### Problem requirements
Look through the entries below and extract exactly the lines from the one containing "Ni 9.134 1.251 6.613" through the one containing "Al 9.653 5.88 10.61", ends included.

═══ Provided records

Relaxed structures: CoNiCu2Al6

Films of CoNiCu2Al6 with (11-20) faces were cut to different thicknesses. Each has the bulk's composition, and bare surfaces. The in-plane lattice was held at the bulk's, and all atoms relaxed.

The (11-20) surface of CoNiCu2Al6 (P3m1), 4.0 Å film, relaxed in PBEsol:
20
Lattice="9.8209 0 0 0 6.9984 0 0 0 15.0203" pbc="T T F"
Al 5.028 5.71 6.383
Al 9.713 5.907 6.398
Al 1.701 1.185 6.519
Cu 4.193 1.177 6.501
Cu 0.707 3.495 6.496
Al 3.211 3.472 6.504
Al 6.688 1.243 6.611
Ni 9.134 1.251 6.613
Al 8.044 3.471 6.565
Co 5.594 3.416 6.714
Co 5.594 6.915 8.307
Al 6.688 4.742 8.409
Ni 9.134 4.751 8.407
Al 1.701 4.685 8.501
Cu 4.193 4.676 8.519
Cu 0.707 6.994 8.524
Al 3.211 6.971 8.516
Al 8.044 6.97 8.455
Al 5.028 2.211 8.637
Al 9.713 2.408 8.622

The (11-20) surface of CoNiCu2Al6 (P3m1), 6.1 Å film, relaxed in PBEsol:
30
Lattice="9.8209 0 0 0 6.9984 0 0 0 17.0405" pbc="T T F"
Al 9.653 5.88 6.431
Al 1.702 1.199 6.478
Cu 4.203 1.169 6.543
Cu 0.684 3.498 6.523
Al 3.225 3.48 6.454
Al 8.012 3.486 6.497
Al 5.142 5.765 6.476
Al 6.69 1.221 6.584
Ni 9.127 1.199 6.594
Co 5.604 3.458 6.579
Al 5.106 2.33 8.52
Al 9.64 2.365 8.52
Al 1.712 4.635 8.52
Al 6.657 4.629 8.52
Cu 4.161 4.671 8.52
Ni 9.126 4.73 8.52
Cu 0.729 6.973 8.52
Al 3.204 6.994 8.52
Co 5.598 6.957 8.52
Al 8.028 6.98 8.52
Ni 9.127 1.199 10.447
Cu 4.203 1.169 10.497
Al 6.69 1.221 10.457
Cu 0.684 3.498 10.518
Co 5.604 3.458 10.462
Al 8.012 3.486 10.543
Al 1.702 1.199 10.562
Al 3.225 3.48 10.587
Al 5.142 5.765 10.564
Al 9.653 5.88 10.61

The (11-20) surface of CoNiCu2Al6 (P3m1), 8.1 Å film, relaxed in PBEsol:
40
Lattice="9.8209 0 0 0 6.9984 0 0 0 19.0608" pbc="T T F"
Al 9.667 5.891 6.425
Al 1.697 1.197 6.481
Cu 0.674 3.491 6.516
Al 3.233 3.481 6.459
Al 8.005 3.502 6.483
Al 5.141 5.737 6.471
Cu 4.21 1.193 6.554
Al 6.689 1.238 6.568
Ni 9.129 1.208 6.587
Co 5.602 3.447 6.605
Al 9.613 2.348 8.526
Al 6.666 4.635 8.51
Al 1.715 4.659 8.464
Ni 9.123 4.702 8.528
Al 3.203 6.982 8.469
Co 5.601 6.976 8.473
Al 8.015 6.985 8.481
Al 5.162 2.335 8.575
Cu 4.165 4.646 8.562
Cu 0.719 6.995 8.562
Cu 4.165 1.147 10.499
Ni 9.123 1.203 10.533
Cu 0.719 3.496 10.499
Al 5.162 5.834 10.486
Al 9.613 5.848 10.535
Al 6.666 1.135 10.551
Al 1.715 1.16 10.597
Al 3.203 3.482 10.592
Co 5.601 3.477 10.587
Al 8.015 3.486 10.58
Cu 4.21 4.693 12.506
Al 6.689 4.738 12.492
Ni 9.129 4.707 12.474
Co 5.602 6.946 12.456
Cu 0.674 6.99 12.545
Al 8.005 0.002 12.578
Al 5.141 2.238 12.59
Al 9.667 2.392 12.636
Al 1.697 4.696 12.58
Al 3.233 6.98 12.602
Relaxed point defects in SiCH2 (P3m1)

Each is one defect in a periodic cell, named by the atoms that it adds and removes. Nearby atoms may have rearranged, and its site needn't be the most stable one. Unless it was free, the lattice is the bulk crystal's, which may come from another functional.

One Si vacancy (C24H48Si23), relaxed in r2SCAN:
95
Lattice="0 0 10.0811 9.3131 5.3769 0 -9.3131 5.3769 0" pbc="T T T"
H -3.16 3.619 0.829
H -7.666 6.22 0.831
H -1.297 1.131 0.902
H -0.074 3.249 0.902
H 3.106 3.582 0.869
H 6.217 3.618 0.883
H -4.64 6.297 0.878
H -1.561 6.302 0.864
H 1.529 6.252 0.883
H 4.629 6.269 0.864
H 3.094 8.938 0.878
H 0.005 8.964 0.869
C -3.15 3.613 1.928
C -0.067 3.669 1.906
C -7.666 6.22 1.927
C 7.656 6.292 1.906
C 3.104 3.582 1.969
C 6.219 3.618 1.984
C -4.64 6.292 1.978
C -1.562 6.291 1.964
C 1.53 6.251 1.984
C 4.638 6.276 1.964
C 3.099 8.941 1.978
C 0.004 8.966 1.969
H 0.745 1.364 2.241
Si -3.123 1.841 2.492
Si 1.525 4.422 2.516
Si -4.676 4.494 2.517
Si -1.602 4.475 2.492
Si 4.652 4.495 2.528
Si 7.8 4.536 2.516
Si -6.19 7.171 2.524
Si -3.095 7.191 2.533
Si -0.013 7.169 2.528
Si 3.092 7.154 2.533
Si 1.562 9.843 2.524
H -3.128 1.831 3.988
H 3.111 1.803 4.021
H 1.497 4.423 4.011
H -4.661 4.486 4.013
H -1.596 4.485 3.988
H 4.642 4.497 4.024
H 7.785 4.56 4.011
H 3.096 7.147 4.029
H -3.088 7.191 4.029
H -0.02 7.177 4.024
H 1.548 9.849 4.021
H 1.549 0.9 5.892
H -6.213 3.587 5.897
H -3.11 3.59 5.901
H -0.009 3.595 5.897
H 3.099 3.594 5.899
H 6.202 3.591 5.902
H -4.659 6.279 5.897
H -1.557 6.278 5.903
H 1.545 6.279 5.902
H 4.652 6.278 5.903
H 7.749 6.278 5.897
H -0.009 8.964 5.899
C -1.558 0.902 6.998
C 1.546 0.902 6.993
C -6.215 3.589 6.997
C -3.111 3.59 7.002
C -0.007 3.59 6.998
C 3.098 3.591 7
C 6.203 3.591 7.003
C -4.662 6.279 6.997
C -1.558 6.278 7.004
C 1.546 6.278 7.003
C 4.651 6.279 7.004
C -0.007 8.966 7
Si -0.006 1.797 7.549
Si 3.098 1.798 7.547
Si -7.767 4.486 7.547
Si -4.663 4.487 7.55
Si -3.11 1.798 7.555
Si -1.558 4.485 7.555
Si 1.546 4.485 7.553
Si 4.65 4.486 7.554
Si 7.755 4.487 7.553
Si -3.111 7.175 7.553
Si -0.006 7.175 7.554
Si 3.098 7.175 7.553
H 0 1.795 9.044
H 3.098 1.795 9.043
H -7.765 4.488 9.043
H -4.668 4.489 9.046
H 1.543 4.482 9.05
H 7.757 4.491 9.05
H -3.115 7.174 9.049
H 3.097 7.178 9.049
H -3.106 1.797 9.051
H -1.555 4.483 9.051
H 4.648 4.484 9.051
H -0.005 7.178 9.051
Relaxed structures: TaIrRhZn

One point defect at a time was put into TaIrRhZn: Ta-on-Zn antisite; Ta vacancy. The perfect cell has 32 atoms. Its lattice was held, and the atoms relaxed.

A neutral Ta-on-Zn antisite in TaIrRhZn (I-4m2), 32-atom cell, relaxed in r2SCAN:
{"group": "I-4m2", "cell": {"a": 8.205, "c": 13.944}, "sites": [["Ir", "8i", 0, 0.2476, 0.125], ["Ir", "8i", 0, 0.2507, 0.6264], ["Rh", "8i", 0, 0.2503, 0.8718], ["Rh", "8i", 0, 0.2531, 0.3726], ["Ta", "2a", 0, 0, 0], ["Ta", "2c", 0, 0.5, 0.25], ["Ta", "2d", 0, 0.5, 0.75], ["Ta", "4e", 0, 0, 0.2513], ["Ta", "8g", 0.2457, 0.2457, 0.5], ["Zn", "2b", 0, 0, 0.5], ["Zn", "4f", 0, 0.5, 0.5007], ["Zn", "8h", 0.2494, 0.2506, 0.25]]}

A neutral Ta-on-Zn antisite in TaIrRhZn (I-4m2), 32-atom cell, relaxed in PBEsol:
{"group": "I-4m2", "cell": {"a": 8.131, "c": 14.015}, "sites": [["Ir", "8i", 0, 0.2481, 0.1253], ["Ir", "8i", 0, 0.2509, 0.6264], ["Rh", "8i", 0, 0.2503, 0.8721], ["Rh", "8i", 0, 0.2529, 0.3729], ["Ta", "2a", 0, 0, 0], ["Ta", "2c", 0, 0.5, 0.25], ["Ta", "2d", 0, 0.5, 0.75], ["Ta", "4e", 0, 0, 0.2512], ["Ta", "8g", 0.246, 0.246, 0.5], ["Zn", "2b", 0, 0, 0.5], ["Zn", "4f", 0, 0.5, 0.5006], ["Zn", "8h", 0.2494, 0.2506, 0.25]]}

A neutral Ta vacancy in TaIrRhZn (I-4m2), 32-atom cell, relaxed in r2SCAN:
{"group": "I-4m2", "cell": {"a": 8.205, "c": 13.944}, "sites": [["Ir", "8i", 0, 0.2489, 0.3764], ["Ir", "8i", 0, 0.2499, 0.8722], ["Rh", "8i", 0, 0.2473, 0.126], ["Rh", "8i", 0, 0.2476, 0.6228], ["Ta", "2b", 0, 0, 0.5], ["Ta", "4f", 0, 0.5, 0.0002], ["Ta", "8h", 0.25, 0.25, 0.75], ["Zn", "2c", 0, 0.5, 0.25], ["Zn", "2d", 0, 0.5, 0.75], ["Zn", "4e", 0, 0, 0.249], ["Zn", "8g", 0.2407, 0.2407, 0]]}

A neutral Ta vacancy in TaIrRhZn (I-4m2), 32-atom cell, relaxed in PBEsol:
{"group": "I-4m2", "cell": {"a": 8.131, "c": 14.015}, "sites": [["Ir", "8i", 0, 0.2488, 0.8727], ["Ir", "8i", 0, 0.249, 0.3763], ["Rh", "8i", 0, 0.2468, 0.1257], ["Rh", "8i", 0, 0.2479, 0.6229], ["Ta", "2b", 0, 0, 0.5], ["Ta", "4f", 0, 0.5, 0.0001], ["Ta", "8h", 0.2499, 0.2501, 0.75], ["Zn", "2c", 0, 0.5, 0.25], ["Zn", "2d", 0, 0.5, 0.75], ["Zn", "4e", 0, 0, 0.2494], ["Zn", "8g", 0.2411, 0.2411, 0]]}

══════

### Expected answer
Ni 9.134 1.251 6.613
Al 8.044 3.471 6.565
Co 5.594 3.416 6.714
Co 5.594 6.915 8.307
Al 6.688 4.742 8.409
Ni 9.134 4.751 8.407
Al 1.701 4.685 8.501
Cu 4.193 4.676 8.519
Cu 0.707 6.994 8.524
Al 3.211 6.971 8.516
Al 8.044 6.97 8.455
Al 5.028 2.211 8.637
Al 9.713 2.408 8.622

The (11-20) surface of CoNiCu2Al6 (P3m1), 6.1 Å film, relaxed in PBEsol:
30
Lattice="9.8209 0 0 0 6.9984 0 0 0 17.0405" pbc="T T F"
Al 9.653 5.88 6.431
Al 1.702 1.199 6.478
Cu 4.203 1.169 6.543
Cu 0.684 3.498 6.523
Al 3.225 3.48 6.454
Al 8.012 3.486 6.497
Al 5.142 5.765 6.476
Al 6.69 1.221 6.584
Ni 9.127 1.199 6.594
Co 5.604 3.458 6.579
Al 5.106 2.33 8.52
Al 9.64 2.365 8.52
Al 1.712 4.635 8.52
Al 6.657 4.629 8.52
Cu 4.161 4.671 8.52
Ni 9.126 4.73 8.52
Cu 0.729 6.973 8.52
Al 3.204 6.994 8.52
Co 5.598 6.957 8.52
Al 8.028 6.98 8.52
Ni 9.127 1.199 10.447
Cu 4.203 1.169 10.497
Al 6.69 1.221 10.457
Cu 0.684 3.498 10.518
Co 5.604 3.458 10.462
Al 8.012 3.486 10.543
Al 1.702 1.199 10.562
Al 3.225 3.48 10.587
Al 5.142 5.765 10.564
Al 9.653 5.88 10.61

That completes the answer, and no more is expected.